As I said on IRC, my hypothesis is that the ipod wasn't put together entirely right after replacing the battery.
We've seen this exact problem on ipods mini, in those cases caused by the hard drive being replaced by a compactflash card that's thinner, with the effect that the button backplane didn't have enough support. It could in theory also be caused by the cable from the button assembly not being connected well enough.
The reason these things can behave differently in rockbox and the OF is that buttons aren't (as you might naively expect) read out as on or off. They're typically all connected together in a resistor network, so you measure *one* voltage and deduce the state of several buttons from it. This being an analog measurement, there are going to be variations, and the software reading this will have to use a range of allowable values when interpreting it. This range isn't necessarily the same in the OF or rockbox (nor can it necessarily be. One reason rockbox can often exceed OF battery life is by being more creative with the voltage going *into* various systems, which obviously implies that the voltages coming out will be different).

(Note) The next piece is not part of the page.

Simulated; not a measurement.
{"step": "Si• + H₂ → Si–H + H", "site": "a dangling bond on Si, backed by two Si and one O", "place": "0.7 Å into the Si from interface 1, the upper (001) face of Si under HfSiO₄", "stack": "HfSiO₄ on Si(001)", "series": ["a molecule that passivates one dangling bond and frees an H atom (at H108, a dangling bond on Si, backed by two Si and one O) in a stack of HfSiO₄ on Si(001), by the molecule", "the step X• + H₂ → X–H + H (X is the site's own atom), at the dangling bonds in a stack of HfSiO₄ on Si(001)"], "model": "The clean cell has 234 atoms and is 10.9 × 10.9 Å in the plane. It repeats 17 Å of Si and 16 Å of amorphous HfSiO₄, with no vacuum. The cell is a periodic stack of 17 Å of Si(001), at its own r²SCAN lattice in the plane, and 16 Å of amorphous HfSiO₄, of about 5.5 g/cm³. The channel's two faces have 24 Si–O and 4 Si–H bonds, and 2 Si–Si between their own atoms. The film has just enough oxygen to close every shell. The learned potentials NEP89 and PET-MAD melted the film and cooled it over about 160 ps, with restraints that kept the faces' chosen bonds, the layers and a small dipole, and kept it from crystallising. It was chosen from several such quenches for a clean gap and a weak field in the channel, in r²SCAN. r²SCAN made and undid 24 defects in it, to let it settle, and relaxed its atoms and its period. A real interface has many local structures, and this is only one model.", "method": "Plane-wave PAW DFT in our DFT code, with waves that fade out about a cutoff of 510 eV and end at 561, the one k-point (¼, ¼, ¼) and 0.01 eV of Gaussian smearing. A model of springs sketched routes for this step, with its possible partners and the sides from which they meet. A learned potential followed those, and proposed 3 routes. The meta-GGA r²SCAN took a single point at each one's top, and relaxed the ends of each, with all atoms free in a fixed lattice. It ran a climbing-image nudged elastic band of five inner images on 2 of them, and the one with about the lowest top is given, with a preference for the named bonds and for low ends. The screened hybrid HSE06 then relaxed that route's ends and band again. The values in the double range-separated hybrid HISS and the long-range corrected hybrid LC-ωPBE are single points on HSE06's structures. The values in r²SCAN+rVV10 and the GGA RPBE are single points on r²SCAN's structures. The periodic images of each stage's fitted dipole are removed by this study's own model of layered dielectrics. Every functional's start, top and end were solved with a search for lower electronic states. This is one step at one site of one model, and another mechanism can be lower. The energies have no vibrations, tunnelling or temperature.", "known_errors": "Against 10 measured activation energies of H₂'s reaction with dangling bonds and of the H's loss, with zero-point terms, HSE06 was 0.35 eV off on average (16% of their size). That missed our marks, but beat predicting no change between like cases. The others' mean misses were: HISS 0.36 eV (17%), r²SCAN 0.39 eV (18%). At the Si and Ge of a channel, its barriers counted from H₂ in the gas were on average 0.33 eV too low (21%), and its energies to free an H atom 0.48 eV too high (18%). Those are all in Si, SiGe, SiC or SiO₂, and no other material's, passivant's or step's energy was checked. In 48 cases drawn at random, a wider search from another seed found a top over 0.1 eV lower in r²SCAN for 3, by up to 0.18 eV (10% of its barrier). In 46 cases, VASP's r²SCAN barrier on the same structures differed by 0.02 eV on average (1.5%). A site alone was relaxed once from the clean stack's structure, with no search for lower forms. A separate search found a neutral form over 0.1 eV lower in HSE06 for 36 of 135 vacancies and 2 of 177 dangling bonds, by 0.55 eV on average (43% of the top's height over the separated parts) and up to 1.8.", "notes": ["In HSE06 and r²SCAN the H that is given off ends bonded to Si95, and not as a free atom.", "In r²SCAN another route's end, with the products placed otherwise, lies 0.07 eV under this one's, so the barrier from there is that much higher.", "In HSE06, HISS and LC-ωPBE the end has spin or a change of bonds elsewhere in the stack. Its energy then depends on this thin cell, so no barrier or reaction energy uses it.", "In RPBE the end has a hole in the stack's own bands. Its energy then depends on this thin cell, so no barrier or reaction energy uses it."], "conventions": "The reaction energy is the end's less the start's. Each is this route's own local minimum, with the reactants or the products side by side, and their lowest form can lie well under it. Atoms keep their numbers in the clean stack, but for added ones and the site's own H, which follow those, and z runs across the layers. Each near atom is given in one periodic image, so a bond may cross the cell's edge. An IAO charge is an atom's charge in our DFT code's intrinsic atomic orbitals.", "bonds_in_HSE06": {"broken": ["Si87–Si95", "H235–H236"], "formed": ["Si95–H236", "Si97–H235"]}, "barrier_eV": {"HSE06": 0.68, "HISS": 0.85, "LC-ωPBE": 1.0, "r²SCAN": 0.63, "r²SCAN+rVV10": 0.64, "RPBE": 0.53}, "reverse_barrier_eV": {"r²SCAN": 0.74, "r²SCAN+rVV10": 0.73}, "reaction_energy_eV": {"r²SCAN": -0.1, "r²SCAN+rVV10": -0.09}, "eV over the neutral dangling bond alone and H₂ in the gas": {"start": {"HSE06": 0.2, "HISS": 0.17, "LC-ωPBE": 0.18, "r²SCAN": 0.13, "r²SCAN+rVV10": 0.03, "RPBE": 0.43}, "top": {"HSE06": 0.87, "HISS": 1.02, "LC-ωPBE": 1.18, "r²SCAN": 0.76, "r²SCAN+rVV10": 0.67, "RPBE": 0.96}, "end": {"r²SCAN": 0.03, "r²SCAN+rVV10": -0.06}}, "eV over the neutral passivated site alone and a free H atom": {"start": {"HSE06": -0.79, "HISS": -0.74, "LC-ωPBE": -0.68, "r²SCAN": -0.97, "r²SCAN+rVV10": -1.05, "RPBE": -0.82}, "top": {"HSE06": -0.11, "HISS": 0.11, "LC-ωPBE": 0.32, "r²SCAN": -0.34, "r²SCAN+rVV10": -0.41, "RPBE": -0.28}, "end": {"r²SCAN": -1.07, "r²SCAN+rVV10": -1.13}}, "reaction_energy_between_the_separated_parts_eV": {"HSE06": 0.99, "HISS": 0.91, "LC-ωPBE": 0.86, "r²SCAN": 1.1, "r²SCAN+rVV10": 1.08, "RPBE": 1.24}, "agreement_of_the_functionals": {"spread_of_the_barrier": "0.47 eV, or 69% of HSE06's barrier", "all_give_the_reaction_energy_one_sign": true}, "paths": {"HSE06": {"distance_along_it_angstrom": [0.0, 0.23, 0.6, 1.31, 2.08, 2.87, 3.62], "uncorrected_energy_eV": [0.0, 0.0, 0.03, 0.15, 0.68, -0.05, -0.11], "lengths_angstrom": {"Si87–Si95": [2.39, 2.39, 2.39, 2.39, 2.54, 2.66, 3.14], "Si95–H236": [3.02, 2.95, 2.78, 2.45, 1.95, 1.54, 1.51], "Si97–H235": [2.71, 2.59, 2.45, 2.22, 1.68, 1.48, 1.48], "H235–H236": [0.75, 0.75, 0.75, 0.77, 1.12, 2.14, 2.3]}}, "r²SCAN": {"distance_along_it_angstrom": [0.0, 0.52, 1.07, 1.57, 2.13, 2.91, 3.58], "uncorrected_energy_eV": [0.0, 0.03, 0.11, 0.23, 0.63, -0.05, -0.1], "lengths_angstrom": {"Si87–Si95": [2.39, 2.39, 2.39, 2.4, 2.56, 2.7, 3.1], "Si95–H236": [3.06, 2.87, 2.59, 2.36, 1.92, 1.54, 1.51], "Si97–H235": [2.73, 2.47, 2.29, 2.11, 1.7, 1.48, 1.48], "H235–H236": [0.75, 0.75, 0.76, 0.78, 1.11, 2.11, 2.32]}}}, "hydrogen's_vibrations_in_r²SCAN": {"moving_atoms_with_all_others_held": ["H235", "H236"], "harmonic_modes_per_cm": {"start": [243, 255, 323, 434, 440, 4297], "top": ["1400i", 492, 601, 797, 954, 1300], "end": [563, 618, 652, 787, 2007, 2197]}, "zero_point_energy_to_add_eV": {"barrier": {"H": -0.115, "D": -0.081}, "top_over_H₂_in_the_gas": {"H": -0.01, "D": -0.01}, "reverse_barrier": {"H": -0.166, "D": -0.118}, "reaction_energy": {"H": 0.051, "D": 0.036}}}, "rates": {"about": "Estimates as (kT/h) exp(−barrier/kT), with any zero-point term above, and with no entropy or tunnelling. They are for atoms that already lie as at that end, so the supply of a reactant isn't in them. A barrier under 0.15 eV has none, nor has a path with no top between its ends, or an end that is held or that lies over a dip. The isotope ratio is from the harmonic partition functions of the modes above. An error of 0.1 eV is a factor of 18 at 125 °C, and of 6 at 400 °C.", "forward at 125 °C": {"log10_per_second": {"HSE06": 5.8, "HISS": 3.6, "LC-ωPBE": 1.7, "r²SCAN": 6.4, "r²SCAN+rVV10": 6.3, "RPBE": 7.7}, "spread_in_decades": 6.0, "rate_over_that_with_D_for_every_moving_H": 4.6}, "forward at 400 °C": {"log10_per_second": {"HSE06": 8.9, "HISS": 7.6, "LC-ωPBE": 6.5, "r²SCAN": 9.3, "r²SCAN+rVV10": 9.2, "RPBE": 10.0}, "spread_in_decades": 3.5, "rate_over_that_with_D_for_every_moving_H": 2.9}, "reverse at 125 °C": {"log10_per_second": {"r²SCAN": 5.7, "r²SCAN+rVV10": 5.8}, "spread_in_decades": 0.1, "rate_over_that_with_D_for_every_moving_H": 4.2}, "reverse at 400 °C": {"log10_per_second": {"r²SCAN": 8.8, "r²SCAN+rVV10": 8.9}, "spread_in_decades": 0.1, "rate_over_that_with_D_for_every_moving_H": 2.3}}, "electrons_in_HSE06": {"gap of Si, eV": 1.13, "start": {"iao_charges": {"H235": -0.02, "H236": 0.02, "Si97": 0.49}, "hirshfeld_spins": {"Si97": 0.53}, "localised orbitals over the valence edge of Si": [{"eV": -0.07, "spin": "up", "filling": 1.0, "largest_shares": {"Si97": 0.31, "Si91": 0.08, "Si94": 0.06, "H235": 0.05}}]}, "top": {"iao_charges": {"H235": -0.06, "H236": -0.04, "Si97": 0.62}, "hirshfeld_spins": {"Si97": 0.19, "H236": 0.17, "Si87": 0.1, "Si104": 0.07}, "localised orbitals over the valence edge of Si": [{"eV": 0.08, "spin": "up", "filling": 1.0, "largest_shares": {"H236": 0.12, "Si87": 0.09, "Si97": 0.09, "H235": 0.07}}, {"eV": 1.06, "spin": "down", "filling": 0.0, "largest_shares": {"H236": 0.17, "Si97": 0.1, "Si87": 0.09, "H235": 0.07}}]}, "end": {"iao_charges": {"H235": -0.11, "H236": -0.07, "Si97": 0.65}, "hirshfeld_spins": {"Si87": 0.41, "Si95": 0.07}}}, "ends_in_HSE06": {"start": [{"atom": "H235", "bonds_angstrom": {"H236": 0.748}}, {"atom": "H236", "bonds_angstrom": {"H235": 0.748}}, {"atom": "Si97", "bonds_angstrom": {"O107": 1.667, "Si91": 2.318, "Si94": 2.319}, "bond_angles_degrees": [107.1, 108.9, 114.4]}], "end": [{"atom": "H235", "bonds_angstrom": {"Si97": 1.479}}, {"atom": "H236", "bonds_angstrom": {"Si95": 1.509}}, {"atom": "Si97", "bonds_angstrom": {"H235": 1.479, "O107": 1.664, "Si91": 2.317, "Si94": 2.32}, "bond_angles_degrees": [106.6, 107.6, 108.1, 108.4, 111.4, 114.5]}]}, "near_atoms_in_HSE06_angstrom": {"start": {"H236": [-0.37, 0.23, 1.36], "H235": [0.22, 0.18, 0.91], "Si95": [-1.81, -0.52, -1.18], "Si97": [2.48, 1.11, -0.26], "Si104": [-1.01, -2.47, 0.02], "Si86": [-0.47, 0.86, -2.64], "O115": [-0.7, -2.49, 1.64], "Si94": [0.99, 2.34, -1.54], "O113": [-0.15, 3.01, 1.26], "Si101": [-3.42, 0.8, -0.04], "O170": [1.59, -1.44, 2.9], "O112": [-2.96, 1.7, 1.25], "O154": [-0.85, 1.33, 3.47], "Si102": [0.03, 3.88, -0.07], "O223": [2.21, 1.34, 2.92], "Si91": [3.73, -0.44, -1.46], "O107": [3.52, 2.2, 0.46], "Hf214": [0.5, 2.64, 3.1], "Si138": [2.33, -0.14, 3.61], "Si87": [-3.15, -1.74, -2.74], "O185": [-0.74, -0.99, 4.4], "O133": [-3.13, 0.55, 3.62], "Si156": [-1.71, 0.38, 4.6], "O192": [3.83, -0.75, 3.44], "Si98": [4.62, 3.38, 0.01]}, "top, those over 0.1 Å from the start": {"H236": [0.0, 0.0, 0.0], "H235": [1.03, 0.33, 0.31], "Si95": [-1.61, -0.42, -1.02], "Si97": [2.36, 1.11, -0.36], "Si94": [0.99, 2.42, -1.66], "O113": [-0.08, 2.94, 1.22], "O107": [3.41, 2.14, 0.42], "Si87": [-3.07, -1.67, -2.67], "Si98": [4.55, 3.3, 0.01]}, "end, those over 0.1 Å from the start": {"H236": [-0.52, 0.37, 0.29], "H235": [1.73, 0.34, 0.75], "Si95": [-1.44, -0.24, -0.74], "O112": [-3.04, 1.81, 1.28], "Si87": [-3.18, -1.81, -2.83]}}, "other_routes_in_r²SCAN": ["Its top lies 0.05 eV over the given one's."], "run_times": ["r²SCAN relaxation in our DFT code (234 atoms): 97 s on 16 vCPUs (AMD EPYC).", "r²SCAN single point with a search for lower states in our DFT code, 5 runs (233 to 235 atoms): 191 to 392 s each on 16 vCPUs (AMD EPYC, Intel Xeon).", "sketches of the reaction's routes from a model of springs: 3 s on 2 vCPUs (Intel Xeon).", "searches for saddles and their ends with a learned potential, and not DFT (235 atoms): 52 s on one shared H100.", "r²SCAN single point in our DFT code, 3 runs (235 atoms): 77 to 82 s each on 16 vCPUs (AMD EPYC).", "r²SCAN relaxation of a reaction's end in our DFT code, 7 runs (233 to 235 atoms): 164 to 346 s each on 16 vCPUs (AMD EPYC, Intel Xeon).", "r²SCAN elastic band in our DFT code, 2 runs (235 atoms): 938 to 1,171 s each on 32 vCPUs (AMD EPYC).", "HSE06 relaxation in our DFT code (234 atoms): 419 s on 16 vCPUs (AMD EPYC).", "HSE06 single point with a search for lower states in our DFT code (234 atoms): 46 s on one H200.", "HSE06 relaxation of a reaction's end in our DFT code, 3 runs (233 to 235 atoms): 765 to 2,540 s each on 16 vCPUs (AMD EPYC, AMD EPYC 9R45, Intel Xeon Platinum 8488C).", "HSE06 elastic band in our DFT code (235 atoms): 235 s on one H100.", "HSE06 single point with a search for lower states in our DFT code, 4 runs (233 to 235 atoms): 799 to 2,298 s each on 32 vCPUs (AMD EPYC, AMD EPYC 9755, Intel Xeon).", "HISS single point with a search for lower states in our DFT code, 4 runs (233 to 235 atoms): 791 to 2,541 s each on 32 vCPUs (AMD EPYC, AMD EPYC 9755, Intel Xeon).", "HISS single point with a search for lower states in our DFT code (234 atoms): 94 s on one H100.", "RPBE single point with a search for lower states in our DFT code, 5 runs (233 to 235 atoms): 123 to 186 s each on 16 vCPUs (AMD EPYC).", "r²SCAN+rVV10 single point with a search for lower states in our DFT code, 5 runs (233 to 235 atoms): 193 to 297 s each on 16 vCPUs (AMD EPYC, Intel Xeon).", "LC-ωPBE single point with a search for lower states in our DFT code (235 atoms): 106 s on one H100.", "LC-ωPBE single point with a search for lower states in our DFT code (234 atoms): 92 s on one H200.", "LC-ωPBE single point with a search for lower states in our DFT code, 3 runs (233 to 235 atoms): 3,219 to 8,287 s each on 32 vCPUs (AMD EPYC, Intel Xeon).", "r²SCAN displacements of hydrogen in our DFT code, 3 runs (235 atoms): 562 to 775 s each on 16 vCPUs (AMD EPYC, Intel Xeon)."]}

A slightly loose connection somewhere could easily change the measured values a bit.
What you call "reboot" is actually the hard reset (rebooting rockbox properly is done by holding the play button for a few seconds to cleanly shutdown the device and then powering it on again). The hard reset feature is implemented entirely in hardware (in the power management chip), so the fact that that works while other functions of the select button don't also isn't surprising.